The primary role of an air receiver tank is to provide temporary storage for compressed air. Storing compressed air allows the system to average the peaks in compressed air demand over the course of a shift.

You can think of your air receiver tank like a battery for your compressed air system, except it is storing air instead of chemical energy. This air can be used to power short, high-demand events up to 30 seconds such as a quick burst of a sandblaster, dust collector pulse, or someone using a blowgun to dust themselves off.

The air in the tank is available even when the compressor is not running. Storing compressed air reduces sudden demands on your air compressor, prolonging the life of your system.

Using an air receiver tank may also allow you to use a smaller horsepower compressor for larger jobs. The air receiver tank provides a steady stream of air to compressor controls, eliminating short-cycling and over-pressurization. Uneven compressed air utilization causes uneven demand on the air compressor, resulting in rapid cycling of the compressor controls as the compressor turns on and off to meet moment-by-moment demand.

Over time, frequent short cycling will lead to premature failure of switches and other compressor components. Rapid cycling can result in excessive wear of the motor contactor or even a direct motor short because of winding insulation. The air receiver tank eliminates short cycling and provides more consistent system pressure to controls. As air is compressed under pressure, its temperature increases; this is a simple law of physics known as the Pressure-Temperature Law.

This is too hot for most air-operated equipment to use directly.
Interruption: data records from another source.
DFT results

HSE06 gives Sr<sub>2</sub>BiSbV<sub>2</sub>O<sub>10</sub> (space group P1) a formation energy of -2.43 eV/atom.

HSE06 gives a (10-11) thin film of Mg<sub>2</sub>LaAs<sub>2</sub> (about 10 Å thick (on the ordered crystal's own axes), with Bi for the outermost As) a calculated band gap of 0.00 eV.

r2SCAN gives Ba<sub>2</sub>CaNi<sub>3</sub>Sn<sub>3</sub>Ge<sub>6</sub> (space group Fmm2) a volume of 21.4 Å³/atom.

r2SCAN predicts that MgSn<sub>4</sub>Se<sub>5</sub> (space group C2/m) has a density of states within about 0.4 eV of the Fermi level of 0.052 states/eV per atom.

HSE06 gives the (11-20) surface of Mg4Pd3Au (space group R-3m) (6.7 Å film) a calculated band gap of 0.00 eV.

r2SCAN predicts that Al<sub>5</sub>NAs<sub>4</sub> (space group Cm) (remark: doubtful) has a hole mass (harmonic mean over directions) of 0.455 m_e.

PBEsol+DMFT predicts that Cr<sub>4</sub>AgZnTe<sub>4</sub>Se<sub>4</sub> (space group Imm2) has a calculated band gap of 0.00 eV.

SevenNet-0 (machine-learned potential) gives La<sub>2</sub>Zr<sub>2</sub>O<sub>5</sub>Te<sub>2</sub> (space group I4/mmm) a bulk modulus of 73 GPa.

HSE06 gives a neutral N interstitial in BaGe3 (space group I4/mmm) (32-atom cell, from the pure elements) (remark: doubtful: it includes the strain energy of another functional's geometry) a formation energy of 1.17 eV.

r2SCAN+D3(BJ)-ATM gives a Pd<sub>Ti</sub> center in anatase TiO<sub>2</sub> (1 in 10) a substitution energy of 9.67 eV.

PET-OMat-S (machine-learned potential) gives ordered Ga<sub>0.5</sub>Al<sub>0.5</sub>P<sub>0.25</sub>Sb<sub>0.75</sub> (space group Pmm2) a transverse speed of sound in a polycrystal of 2.659 km/s and an elastic Debye temperature of 290.9 K.

r2SCAN gives BaIrIn<sub>2</sub> (space group R3m) a lattice constant a of 4.691 Å and a lattice constant c of 17.97 Å.

r2SCAN predicts that a (010) thin film of TiNb<sub>3</sub>Ga<sub>2</sub> (about 13 Å thick (on the ordered crystal's own axes), with Al for the outermost Ga) has a work function of 4.51 eV.

r2SCAN gives Sc<sub>2</sub>W<sub>2</sub>C<sub>3</sub> (001) (space group C2/m) (10.3 Å film) a density of states within about 0.2 eV of the Fermi level of 0.608 states/eV per atom.

r2SCAN gives a Cd<sub>Sn</sub> center in rock salt SnTe (space group Fm-3m) (1 in 16) a lattice constant a of 6.351 Å, a mean distance from the doped site to its 6 nearest neighbours of 3.110 Å and a change in volume per atom of -0.915 %.

BEEF-vdW gives the (110) surface of VMnFeGa (space group F-43m) (4.0 Å film) (remark: doubtful) a magnetic moment of 0.73 μB/atom.

HSE06 gives the (010) surface of AgCuNiSn (space group P21/m) (4.3 Å film) (remark: doubtful: it includes the strain energy of another functional's geometry) a surface energy of 0.95 J/m2.

HSE06 predicts that Pt4SeS3O16 (space group Imm2) has a formation energy of -0.51 eV/atom.

PBEsol predicts that Sn<sub>6</sub>Si<sub>5</sub>C (space group Cm) has a volume of 24.7 Å³/atom.

r2SCAN predicts that Sb substituting for As (site 3 of 3) in La2Cu3AuAs4 (space group C222) (1 in 12) has a density of states within about 0.4 eV of the Fermi level of 0.208 states/eV per atom.

LDA gives Rh<sub>6</sub>CoNiAl<sub>8</sub> (space group I4/mmm) (remark: doubtful: it includes the strain energy of another functional's geometry) an energy of mixing from Rh3CoAl4 and Rh3NiAl4 in the P4/mmm structure of 1.120 meV/atom.

PBEsol predicts that Co<sub>4</sub>PtNi (110) (space group Pmm2) (4.1 Å film) has a density of states within about 0.2 eV of the Fermi level of 1.126 states/eV per atom, a spin polarisation near the Fermi level of -75.57 % and a largest spin moment on one atom of 1.886 μB.

r2SCAN-L gives TiCo<sub>4</sub>Au (space group F-43m) (remark: doubtful) a density of states within about 0.4 eV of the Fermi level of 1.138 states/eV per atom, a spin polarisation near the Fermi level of -61.86 % and a largest spin moment on one atom of 1.543 μB.

HSE06 predicts that the (11-20) surface of Li2NbVSe4 (space group P-6m2) (5.1 Å film) has an ionization potential of 4.66 eV.

r2SCAN predicts that Co12NiPd3 (space group P-6m2) (remark: doubtful: it includes the strain energy of another functional's geometry) has a formation energy of 0.05 eV/atom.

PBEsol gives MnCo (100) (space group Pmma) (9.7 Å film) a work function of 5.38 eV.

PBEsol gives beta-PtO<sub>2</sub> a calculated band gap of 0.56 eV. When PtO2 (P-3m1) is measured, the band gap is 1.3 eV (film, optical).

r2SCAN+SOC predicts that WAl<sub>5</sub> (space group P6<sub>3</sub>22) has a density of states within about 0.4 eV of the Fermi level of 0.175 states/eV per atom.

HISS gives a Mn<sub>Cr</sub> center in CrHfCN (space group Cm) (1 in 8) a calculated gap between filled and empty levels of 0.000 eV and a largest spin moment on one atom of 3.682 μB.

PBEsol predicts that a H<sub>i</sub><sup>×</sup> center in RbO<sub>4</sub>Br (space group Pnma) (48-atom cell) has a net spin moment of the cell of 1 μB and a largest spin moment on one atom of 0.227 μB.

HSE06 predicts that Ca<sub>2</sub>GaGeAs (space group P2<sub>1</sub>/m) has a calculated widest gap near the Fermi level of 0.320 eV and a calculated gap between filled and empty levels of 0.320 eV.

r2SCAN+SOC gives TaPd<sub>2</sub>Cu (110) (space group P4/mmm) (8.0 Å film) (remark: doubtful) a density of states within about 0.2 eV of the Fermi level of 0.727 states/eV per atom.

Air Receiver Tanks: Full Guidelines 2020

Hotter air also contains more moisture, which will result in excess water vapor that will condense in control lines and tools if it is not removed. The condensed air must be cooled and dried before it is utilized. A heat exchanger is used to remove excess heat caused by compression. The air receiver tank acts as a secondary heat exchanger; as air sits in the tank or slowly flows through it, it naturally cools over time. Adding an air receiver tank significantly improves the efficiency of your compressed air system.